It is recommended that end users clean incoming materials. It is best to work with a supplier to define cleaning and packaging requirements to prevent permanent damage to wafer surfaces.

Packaging — Substrates can be provided in a variety of shipping and storage containers. Low cost cosmetic round containers with clean room paper leafing to clean room packaging such as Empak or Fluroware containers can be specified dependent on the end user's requirements and budget. Custom packaging is available similar to that used by photomask processors. Substrate size and shipment method will determine the best method to package. Every attempt should be made to use standard wafer sizes so that standard wafer containers can be obtained.

Etching — a variety of chemical and dry etches can be used to machine surface features to exact dimensions and tolerances. Hydrofluoric acid and dry etch procedures are quite effective to produce desired feature dimensions (Figures 8-11).

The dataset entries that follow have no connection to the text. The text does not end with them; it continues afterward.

Calculated properties

Compound & Space group & System & Method & Remark & Magnetic moment [μB per atom] & lab value \\
\hline
YFe$_2$ & P6$_3$/mmc, No. 194 & +2.25% (0001) biaxial strain, out-of-plane dimension fixed & DFT (PBE) & - & 1.1 & unstrained YFe2 (phase not stated): saturation moment per atom = 0.933 μB (4.2 K, crystalline compound) \\
L10 FePd & - & P = 10 GPa & r2SCAN meta-GGA & - & 1.7 & FePd (alloy, Fm-3m) at ambient pressure: saturation moment per atom = 1.685 μB (magnetic induction) \\
VSn$_4$S$_9$Se & P3m1, No. 156 & - & DFT (PBEsol) & - & 0.1 & - \\
Zr$_2$FeBiTe$_2$ & P$\bar{4}$m2, No. 115 & - & DFT (PBEsol) & - & 0.3 & - \\
NdPtSn & P-62m & - & DFT (PBE) & - & 1.1 & - \\
Pr2CN2O2 & P-3m1 & +0.75% uniaxial strain along [11-20] & DFT (PBEsol) & - & 0.6 & - \\
Mo4InSe8 & F-43m & -1.5% uniaxial strain along [110] & DFT (PBE) & doubtful: the cells may differ in a second way, such as a distortion that only some of them made, so their differences needn't come from the stated change & 0.1 & - \\
VSnTe4 & P2/m & - & vdW-DF-cx & not the ground state & 0.1 & - \\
First-principles data

Ti5 Zr1 in #15
functional: r2SCAN
bulk modulus K: 101 GPa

Calculated properties

Q: What does hybrid DFT (HSE06) give for Co1 Ni5 O6 in P-3m1, trigonal?
A: The magnetic moment is 0.08 μB/atom.

Task: estimate the PBE+U result for Co1 Ge2 K3 O7 in C2/c, monoclinic.
Answer: magnetic moment 0.31 μB/atom

Task: estimate the DFT (LDA) result for Co2Ti2SiGe in P-6m2.
Answer: magnetic moment 0.34 μB/atom

Task: estimate the DFT-PBEsol result for L12 Pd3Fe (-1.2% (001) biaxial strain).
Answer: magnetic moment 1.07 μB/atom
Experimentally, unstrained Pd3Fe (Cu3Au type, Pm-3m) has a saturation moment per atom of 1.1 μB (polycrystal, atomically ordered, extrapolated to 0 K, magnetisation).

Q: What does DFT (r2SCAN) give for Co3 Fe4 Ni1 in Cmmm, orthorhombic (-0.75% uniaxial deformation along [010])?
A: The magnetic moment is 2.29 μB/atom.

Q: What does DFT-PBEsol give for Co3 Mo1 in P-6m2, hexagonal?
A: The magnetic moment is 0.96 μB/atom.

Q: What does DFT (r2SCAN) give for Al1 Au1 Mn2 in Pmmm, orthorhombic (+1.5% (001) biaxial strain)?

Post Processing — In some instances it may be more appropriate to use a combination of processes to obtain desired device design. It is quite common to bond silicon to glass or glass to glass with features machined at different intervals of the manufacturing process. Drilling holes through silicon on glass is routinely performed to achieve wire contacts or fluid connections between the layers of substrates. Typical feature sizes and tolerances can be maintained between 25–50 microns in width, any length, and 50–250 microns in depth. See Figures 4 and 5 of various configurations.

CONCLUSION

The relationship between substrate materials, machined features, surface finishes and device design is important to function and cost. Most designers work with materials they have experience with, however they may not be familiar with current machined feature capabilities that would enable them the opportunity to produce a more advanced device at a reasonable cost.

As microsystems technology grows, there is more information available through a number of organizations relating to materials, processes and suppliers providing services to technically assist those developing their unique devices.